The Barbados/Grenada scenarios

As this is the final issue of the THE NEW TODAY newspaper for 2013, our Management and Staff take this opportunity to wish each and everyone a God-filled and blessed Christmas.

It is extremely difficult for us to extend the usual best wishes for a Bright and Prosperous New Year given the current state of things in the country.

However, we wish to thank our many readers and advertisers and vendors in particular for their support in the past 12 months and assure them that THE NEW TODAY is ready to be of assistance once again in 2014.

It is no secret that the political leaders now in charge of our nation’s affairs have quite rightly been telling us that the time has come for us to make some painful sacrifices to deal with a severe economic and financial crisis facing Grenada.

Our Prime Minister and Minister of Finance, Dr. Keith Mitchell has openly admitted that he feels “boxed in” and is not happy to do many of the things that he is doing right now in order to grapple with the problems.

Known as an anti-income tax person, Dr. Mitchell has been forced to eat his words and raise the threshold on the tax and bring in more persons into the net as he seeks to raise revenue for a cash-strapped government.

In addition, the normally pro-government Grenada Hotel & Tourism Association (GHTA) has objected to the imposition of the $5US per night levy on stay-over visitors to the island that government says is needed to help finance the marketing efforts of the newly created Grenada Tourism Authority (GTA).

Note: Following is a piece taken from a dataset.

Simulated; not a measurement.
{"formula": "Cu3Sn", "space_group": "Cmcm", "property": "relaxed structure and ground state", "method": {"name": "r²SCAN0", "program": "dft", "in_general": "The crystal is relaxed with density functional theory in a plane-wave PAW code, using r²SCAN0, a hybrid of r²SCAN with a quarter of exact exchange, with spin. DFT starts from a learned potential's guess (PET-MAD or PET-OMat) where that lies near the starting structure, and from the starting structure too where the guess goes far. A few collinear magnetic orders are tried wherever a moment survives, and the relaxation keeps the starting symmetry unless such an order lowers it. All this is at 0 K, for perfectly ordered crystals, without zero-point energy, spin–orbit coupling, a Hubbard U or long-range dispersion forces. Here r²SCAN relaxes each crystal first and searches its magnetic orders. r²SCAN0 then relaxes it again on a coarser k-mesh, and its energy is corrected to the usual mesh by the change that r²SCAN shows between the two. In HSE06, where we tested it, that leaves an error of about 2 meV per atom in an insulator, and up to 20 in a metal. Where both functionals give a crystal no moments and a gap of over 0.15 eV, and r²SCAN shows that the coarser mesh displaces its structure, that is corrected in the same way."}, "notes": ["r²SCAN0 began from r²SCAN's result, and ran on a coarser k-mesh. Its energy is corrected to the usual mesh by the change that r²SCAN shows between the two, which in a metal leaves it uncertain by 5 to 20 meV per atom."], "structure": {"cell": {"a": 5.353, "b": 48.36, "c": 4.333}, "sites": [["Cu", "4c", 0, 0.0307, 0.25], ["Cu", "4c", 0, 0.1306, 0.25], ["Cu", "4c", 0, 0.231, 0.25], ["Cu", "4c", 0, 0.3311, 0.25], ["Cu", "4c", 0, 0.4314, 0.25], ["Cu", "8g", 0.2381, 0.9842, 0.25], ["Cu", "8g", 0.2468, 0.5844, 0.25], ["Cu", "8g", 0.2478, 0.6844, 0.25], ["Cu", "8g", 0.2483, 0.7843, 0.25], ["Cu", "8g", 0.2482, 0.8843, 0.25], ["Sn", "4c", 0, 0.5336, 0.25], ["Sn", "4c", 0, 0.6337, 0.25], ["Sn", "4c", 0, 0.7334, 0.25], ["Sn", "4c", 0, 0.8334, 0.25], ["Sn", "4c", 0, 0.9331, 0.25]], "relaxed_in": "r²SCAN0", "starting_structure": "a measured one from the Crystallography Open Database", "before_relaxation": {"space_group": "Cmcm", "cell": {"a": 5.52, "b": 47.79, "c": 4.333}, "sites": [["Cu", "4c", 0, 0.0309, 0.25], ["Cu", "4c", 0, 0.1304, 0.25], ["Cu", "4c", 0, 0.2308, 0.25], ["Cu", "4c", 0, 0.3308, 0.25], ["Cu", "4c", 0, 0.4314, 0.25], ["Cu", "8g", 0.2385, 0.984, 0.25], ["Cu", "8g", 0.2466, 0.5841, 0.25], ["Cu", "8g", 0.2474, 0.6843, 0.25], ["Cu", "8g", 0.248, 0.784, 0.25], ["Cu", "8g", 0.2489, 0.8838, 0.25], ["Sn", "4c", 0, 0.5338, 0.25], ["Sn", "4c", 0, 0.6338, 0.25], ["Sn", "4c", 0, 0.7339, 0.25], ["Sn", "4c", 0, 0.8337, 0.25], ["Sn", "4c", 0, 0.9332, 0.25]]}}, "values": {"volume_Å3_per_atom": 14.02, "density_g_per_cm3": 9.16, "formation_energy_eV_per_atom": -0.042, "band_gap_eV": 0.0, "magnetic_order": "none"}, "measured": ["Measured at 293 K: a = 5.520 Å, b = 47.790 Å and c = 4.333 Å (Müller and Lidin, Acta Crystallographica B, 2014; COD 2310774). The relaxed volume is 1.9% smaller. In the measured cell, the relaxed fractional coordinates put every atom within 0.03 Å of its measured place."], "notes_on_the_results": {"notes": ["Relaxed Cu₃Sn: space group Cmcm, 40 atoms in the primitive cell, 14.02 Å³ per atom, 9.16 g/cm³", "Neighbours: Cu1 has 8 Cu (2 at 2.58, 4 at 2.61 and 2 at 2.93 Å) and 4 Sn (2 at 2.68 and 2 at 2.79 Å) [anticuboctahedron]. Cu2, Cu3, Cu4 and Cu5 have 8 Cu at 2.61 to 2.93 Å and 4 Sn at 2.68 to 2.78 Å [anticuboctahedron]. Cu6, Cu7, Cu8, Cu9 and Cu10 have 8 Cu at 2.55 to 2.93 Å and 4 Sn at 2.69 to 2.80 Å [anticuboctahedron]. Sn1, Sn2, Sn3, Sn4 and Sn5 have 12 Cu at 2.68 to 2.80 Å [anticuboctahedron]. The shortest Sn–Sn distance is 3.79 Å.", "Formation energy: −0.042 eV per atom, from fcc Cu (space group Fm-3m) and grey Sn (space group Fd-3m).", "Magnetism: no moments. No lower state with moments came from a search in r²SCAN.", "r²SCAN had relaxed the crystal to 14.03 Å³ per atom.", "Band gap (r²SCAN0): none, so it is a metal."]}, "run_times": {"this_calculation": ["The learned potential PET-MAD, first guess at the structure, which DFT may not use (40 atoms): 15 s on 4 vCPUs (Intel Xeon).", "r²SCAN single point, 6 runs (40 atoms): from 14 s (56 k-points, light settings) to 2.8 min (144 k-points) on 16 vCPUs, summing to 5.5 min.", "r²SCAN single point (40 atoms, 12 k-points): 19 s on 4 vCPUs (AMD EPYC).", "r²SCAN relaxation, 2 runs (40 atoms, 4 steps): 34 s (70 k-points) and 60 s (196 k-points) on 16 vCPUs (AMD EPYC).", "r²SCAN0 relaxation (40 atoms, 12 k-points, 8 steps): 68 min on 32 vCPUs (AMD EPYC).", "Together these used 38 vCPU-hours."]}}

The hotel association has made a public pronouncement that it was not consulted on the new tax and was taken aback by its announcement in the budget by the Prime Minister.

Two weeks ago, THE NEW TODAY had made mention of the levy in an article based on the draft Letter of Intent as prepared by the Ministry of Finance for presentation to the Cabinet of Ministers for perusal before it is finalised for sending off for approval from the International Monetary Fund (IMF).

In addition, PS Finance, Timothy Antoine did allude to the levy at a forum of the Civil Society Grouping held at the national stadium at Queen’s Park at which the GHTA President, Ian Da Breo was present and was one of the panelists.

This newspaper would hate to think that Mr. Da Breo had fallen asleep or was not paying much attention to the address of Mr. Antoine as he outlined most of the measures the government was seeking to embark upon as part of the Structural Adjustment Programme (SAP).

It was the duty of Mr. Da Breo to brief his membership on the US$5 tax and to raise their objections before Budget Day on December 10.

Since then, Senator Simon Stiell has stated publicly that if the tax is creating a problem for the hoteliers then there is a strong possibility that the government would not proceed with it.

However, the dilemma for the Mitchell administration is that it would have to look at other revenue earning measures in order to make back what is is giving up to hoteliers.

The government would have to demonstrate in a practical manner to the IMF in order to get funding for many of its projects that it is effectively implementing the things that are promised in the Letter of Intent.

This head tax on stay-over visitors at our hotels is a very sensitive issue because on one hand the government might be inclined to bow to the demands of hoteliers but keep insisting on the British government to rethink the controversial Air Passenger Duty (APD) on passengers flying out of British airports.

Why would the British take us seriously when we are thinking of imposing a stay-over tax for air passengers but want them to do away with theirs which the British government sees more along the lines of a revenue earning measure for the government in London?

As the country prepares to end 2013 and move into a new year, it is the view of THE NEW TODAY that the biggest issue for the government in 2014 and the foreseeable future remains the huge monthly payroll for civil servants.

The policy of attrition as announced in the Budget would not make any serious impact on significantly lowering the wage bill.

The government in nearby Barbados is faced with a similar situation and was forced to eat its own words that civil servants will not be sent home by announcing last week that 3, 000 employees in both the civil service and statutory bodies would be out of their jobs between January and March.

Several economists in Barbados are predicting that much more of the 16, 000 plus civil servants on the payroll in Barbados would have to be sent home by the Frundel Stuart administration in order to create the right balance between the level of revenue and expenditure and to arrest the serious financial situation facing the government there.

Credit must be given to our own local boy, Dr. Brian Francis, now a senior lecturer in Economics at the Cave Hill Campus of the University of the West Indies in Barbados who had correctly predicted that Barbados would have to move along the road of massive retrenchment in order to try and arrest the precarious situation facing the government in Bridgetown.

THE NEW TODAY subscribes to the views expressed by Dr. Francis that a similar fate awaits Grenada and the Mitchell government in the not too distance future.

2014 would certainly prove who is right – Dr. Francis or the Keith Mitchell/Timothy Antoine combination in the Ministry of Finance.